UCLA runs on quarters — SMC runs on semesters
Once you transfer, your coursework will move in 10-week quarters instead of 18-week semesters, which means material moves significantly faster — build strong study habits and time management routines at SMC now, because the pace at UCLA will feel like a gear shift.
Preview
A preview of what Pipeline generates — exact courses, in the right order, every semester.
Watch Out
The science sequence for UCLA Nursing — CHEM 11 → CHEM 12 → CHEM 21, plus BIOL 3, BIOL 22, and ANATMY 1 — spans all four of your semesters at SMC. If you delay CHEM 11 even one semester, you risk not finishing CHEM 21 (Organic Chemistry) before your November application deadline. Map out every science course from day one and treat this sequence like it has zero flexibility, because it doesn't.
Santa Monica College's Scholars Program (SMC's TAP-certified honors pathway) gives you a genuine edge for most UCLA majors in the College of Letters and Science — but the School of Nursing explicitly does not participate in TAP. Completing the Scholars Program won't give you priority consideration for Nursing admission. That doesn't mean you shouldn't do it — the rigor and support are real — just don't plan your strategy around a TAP boost that won't apply here.
Unlike most UCLA majors that will accept a partial IGETC certification, the School of Nursing requires full IGETC completion from California community college applicants — no exceptions. If you're missing even one IGETC area when you apply, your application can be disqualified. Check your IGETC progress every semester with an SMC counselor, and aim to finish it by the spring before you transfer.
FAQ
Extremely hard — the UCLA School of Nursing admits roughly 10 transfer students per year from a pool of 200 or more applicants, putting the transfer admit rate around 2%. The School also sets its own GPA minimum of 3.5, well above UCLA's campus-wide floor. Coming from SMC, you have no TAP advantage for Nursing, so your grades in CHEM 11, CHEM 12, CHEM 21, BIOL 3, BIOL 22, and ANATMY 1 have to be exceptional.
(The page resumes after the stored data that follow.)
Estimated by a model fitted to DFT

compound  theory  remark  ideal work of separation [J/m2]
Re(0001) on MoC(10−11) (tungsten carbide structure)  ML-estimated r2SCAN+rVV10  this method has passed no lab check, and failed one on pairs that react  4.89
P42/n Zr3Si(110) on P4/nmm SnO(001)  ML-estimated r2SCAN+rVV10  this method failed a lab check: work of separation  2.14
film of tetragonal Sr2ZnN2(001) on cubic K2Se(111)  ML-estimated r2SCAN+rVV10  -  0.35
film of orthorhombic NiSi(111) on orthorhombic CaAg(001)  ML-estimated r2SCAN+rVV10  -  2.34
film of cubic MgSe(100) on zircon-type HfSiO4(101)  ML-estimated r2SCAN+rVV10  -  1.04
film of bcc K(111) on hexagonal LiO(10-10)  ML-estimated r2SCAN+rVV10  this method failed a lab check: work of separation  1.32
film of hexagonal ScAl3C3(0001) on cubic Li2S(111)  ML-estimated r2SCAN+rVV10  -  1.77
Pnma PtSi(100) on Immm Li2PdO2(011)  ML-estimated r2SCAN+rVV10  this method failed a lab check: work of separation  1.61
P4/mbm Hf3Si2(111) on Fm-3m Al(100)  ML-estimated r2SCAN+rVV10  -  3.16
film of cubic LuRh2(110) on CsCl-type HoHg(110)  ML-estimated r2SCAN+rVV10  -  3.32
film of tetragonal CuAu(101) on rock-salt KH(110)  ML-estimated r2SCAN+rVV10  this method failed a lab check: work of separation  0.93
film of orthorhombic IrGe(101) on monoclinic XeF3(10-1)  ML-estimated r2SCAN+rVV10  this method failed a lab check: work of separation  2.8
film of tetragonal TiAl3(001) on pyrochlore Bi2Ir2O7(100)  ML-estimated r2SCAN+rVV10  -  3.12
film of cubic FeNi3(111) on cubic CoSi2(111)  ML-estimated r2SCAN+rVV10  -  4
R-3m YOF(0001) on Cmcm AgCuS(001)  ML-estimated r2SCAN+rVV10  -  0.46
Cmcm Hf3AlN(001) on P4/mbm V3B2(201)  ML-estimated r2SCAN+rVV10  -  3.99
film of cubic SrPd2(100) on tetragonal Cu2CdSiTe4(001)  ML-estimated r2SCAN+rVV10  this method failed a lab check: work of separation  1.38
film of orthorhombic SrRuO3(100) on trigonal Ta2C(01-11)  ML-estimated r2SCAN+rVV10  -  3.68
P-6m2 TaN(11-20) on Pm-3n W(100)  ML-estimated r2SCAN+rVV10  -  5.27
film of trigonal SiTe2(0001) on cubic SrTl(110)  ML-estimated r2SCAN+rVV10  -  1.34
film of rhombohedral RhF3(01-12) on orthorhombic FeP2(010)  ML-estimated r2SCAN+rVV10  -  2.13
Fm-3m Au(111) on Pmmn Ag3Sn(001)  ML-estimated r2SCAN+rVV10  -  1.84
film of bcc Li(111) on hexagonal Mo2GaC(0001)  ML-estimated r2SCAN+rVV10  -  2.57
film of hexagonal AuSn(10-10) on monoclinic Nb2Se(001)  ML-estimated r2SCAN+rVV10  -  1.01
film of cubic CsCl(100) on cubic Mg3NF3(100)  ML-estimated r2SCAN+rVV10  -  0.51
film of cubic CdSe(110) on cubic RbGeI3(110)  ML-estimated r2SCAN+rVV10  -  0.25
film of fcc Co(100) on tetragonal LaOF(101)  ML-estimated r2SCAN+rVV10  this method failed a lab check: work of separation  1
I4/mmm VNi3(112) on R-3 La4Ti3O12(0001)  ML-estimated r2SCAN+rVV10  this method failed a lab check: work of separation  1.64
I4/mmm Na4OI2(001) on Aea2 Si2CN4(100)  ML-estimated r2SCAN+rVV10  -  0.41
film of trigonal AgScSe2(10-12) on monoclinic SrGa4O7(100)  ML-estimated r2SCAN+rVV10  -  1.26
Fm-3m Co2MnAl(100) on P21/c Co2Al9(001)  ML-estimated r2SCAN+rVV10  -  4.21
film of tetragonal Ca4As2O(001) on rock-salt KH(100)  ML-estimated r2SCAN+rVV10  -  0.47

No — the UCLA School of Nursing explicitly does not participate in the Transfer Alliance Program (TAP). TAP gives priority consideration only for majors in the College of Letters and Science and a few others. Completing the SMC Scholars Program is still worthwhile for academic rigor and support, but it will not give you a priority review for Nursing.
Yes, and the School of Nursing is stricter than most UCLA programs — it requires full IGETC certification from California community college applicants. Partial IGETC is not accepted. You must complete all IGETC requirements by the end of the spring semester before you transfer, so start tracking your IGETC progress from your first semester at SMC.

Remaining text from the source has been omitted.